Whitespace problem with grammar

737 views
Skip to first unread message

Peter Petrov

unread,
Dec 25, 2019, 2:27:38 PM12/25/19
to antlr-di...@googlegroups.com
I took this grammar from the web and modified it slightly.
Attached is the version I have now. 
It's supposed to be a simple grammar for arithmetic expressions and equalities/inequalities. 

I am using the JavaScript ANTLR v4 runtime. 

antlr-javascript-runtime-4.7.2.zip 


Now... I am running into something curious.

(1+2)^3 is NOT recognized as an expression
but
(1 + 2)^3 is recognized as an expression

In the grammar I do have this lexer rule:

WS
   : [ \r\n\t] + -> skip
   ;

So why does it behave differently on the 2 inputs? 
I have no idea currently why... 
The only difference between them are the whitespaces.

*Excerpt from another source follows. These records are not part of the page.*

Rh -0.47 4.351 9.751
Rh 8.059 7.364 9.751
Si -0.255 6.723 10.434
Si 9.136 0.726 10.452
Si 4.39 3.748 10.455
Si 10.502 4.034 10.535
Si 5.787 7.057 10.541
Si 8.237 9.748 10.462
Si 1.055 10.074 10.48
Si 1.941 1.056 10.585
Si 0.74 3.072 11.544
Si 5.537 0.411 11.577
Si 6.961 3.705 11.597
Si 9.472 6.265 11.633
Si 4.761 9.438 11.633
Si 11.605 0.923 11.716
Si 2.306 7.019 11.821
Si -2.615 9.705 11.845
Rh 7.589 1.517 12.057
Rh -1.725 7.502 12.109
Rh 3.214 4.879 12.175
Rh 2.478 9.354 12.181
Rh 6.788 10.618 12.174
Rh 4.897 2.527 12.326
Rh 0.218 5.38 12.317
Rh 7.089 6.019 12.339
Rh 8.584 8.313 12.258
Rh 3.295 0.192 12.353
Rh 9.224 4.114 12.449
Rh -0.289 10.132 12.415
Rh 4.115 11.587 12.41
Rh 11.707 3.188 12.471
Rh 4.614 7.238 12.533
Rh 0.639 0.885 12.56
N 1.574 3.857 12.854
N 6.173 4.096 13.108
N 5.703 9.029 13.142
N 0.726 11.978 13.113
N 10.674 1.383 13.224
N 1.322 6.87 13.256
N -2.797 10.495 13.432
Si 2.831 3.014 13.745
Si -1.594 5.781 13.695
N 2.375 1.371 13.77
Si 0.187 8.018 13.815
N 7.7 11.384 13.795
Si 9.061 1.43 13.922
N 10.625 4.392 13.887
Si 5.029 5.096 13.876
Si 6.817 7.971 13.941
Si 1.866 10.945 13.878
Si -4.398 10.103 13.955
N 0.927 9.514 14.201
N 5.927 6.525 14.288
N -1.28 7.314 14.413
N 3.688 4.284 14.517
N 3.187 11.804 14.524
N 8.268 8.605 14.56

A slab (N20Rh48Si48), relaxed in rev-vdW-DF2 with the first 48 atoms held:
116
Lattice="13.2151 0 0 -5.5688 11.9845 0 0 0 22.5" pbc="T T F"
Si 12.645 1.027 6
Si 5.431 1.414 6
Si 7.949 4.023 6
Si 0.735 4.41 6
Si 3.253 7.019 6
Si 9.255 7.406 6
Si -1.443 10.016 6
Si 4.559 10.403 6
Rh 10.353 0.718 6.726
Rh 1.421 2.201 6.726
Rh 5.657 3.714 6.726
Rh 9.94 5.197 6.726
Rh 0.961 6.71 6.726
Rh 5.244 8.194 6.726
Rh -3.735 9.707 6.726
Rh 0.548 11.19 6.726
Rh 3.475 0.243 6.992
Rh 7.711 1.756 6.992
Rh -1.221 3.239 6.992
Rh 3.015 4.752 6.992
Rh 7.298 6.235 6.992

Here is some additional info about the error raised when working on this input

(1+2)^3



C:\MathSystem>node main.js
line 1:2 extraneous input '+2' expecting ')'

====> Found number:  1
CONSTRUCTOR:  NumberContext
VALUE:  1

====> Found atom:  1
CONSTRUCTOR:  AtomContext
VALUE:  1

====> Found expression:
Found child [ 0 ] -> CONSTRUCTOR :  AtomContext TEXT:  1
VALUE:  1

====> Found expression:
Found child [ 0 ] -> CONSTRUCTOR :  TerminalNodeImpl TEXT:  (
Found child [ 1 ] -> CONSTRUCTOR :  ExpressionContext TEXT:  1
Found child [ 2 ] -> CONSTRUCTOR :  ErrorNodeImpl TEXT:  +2
Found child [ 3 ] -> CONSTRUCTOR :  TerminalNodeImpl TEXT:  )
C:\MathSystem\arithmeticListenerImpl.js:80
                value = mp_operators.get(op).exec(this.t.get(ctx.getChild(0)), this.t.get(ctx.getChild(2)));
                                            ^

TypeError: Cannot read property 'exec' of undefined
    at arithmeticListenerImpl.exitExpression (C:\MathSystem\arithmeticListenerImpl.js:80:31)
    at ExpressionContext.exitRule (C:\MathSystem\arithmeticParser.js:326:18)
    at ParseTreeWalker.exitRule (C:\MathSystem\node_modules\antlr4\tree\Tree.js:216:6)
    at ParseTreeWalker.walk (C:\MathSystem\node_modules\antlr4\tree\Tree.js:199:8)
    at ParseTreeWalker.walk (C:\MathSystem\node_modules\antlr4\tree\Tree.js:197:9)
    at ParseTreeWalker.walk (C:\MathSystem\node_modules\antlr4\tree\Tree.js:197:9)
    at Object.<anonymous> (C:\MathSystem\main.js:21:37)
    at Module._compile (internal/modules/cjs/loader.js:778:30)
    at Object.Module._extensions..js (internal/modules/cjs/loader.js:789:10)
    at Module.load (internal/modules/cjs/loader.js:653:32)

C:\MathSystem>




Any help would be much appreciated. 


arithmetic.g4
Message has been deleted

John B. Brodie

unread,
Dec 25, 2019, 2:52:36 PM12/25/19
to antlr-di...@googlegroups.com, Peter Petrov

the + in the +2 is being treated as the SIGN for the SCIENTIFIC_NUMBER.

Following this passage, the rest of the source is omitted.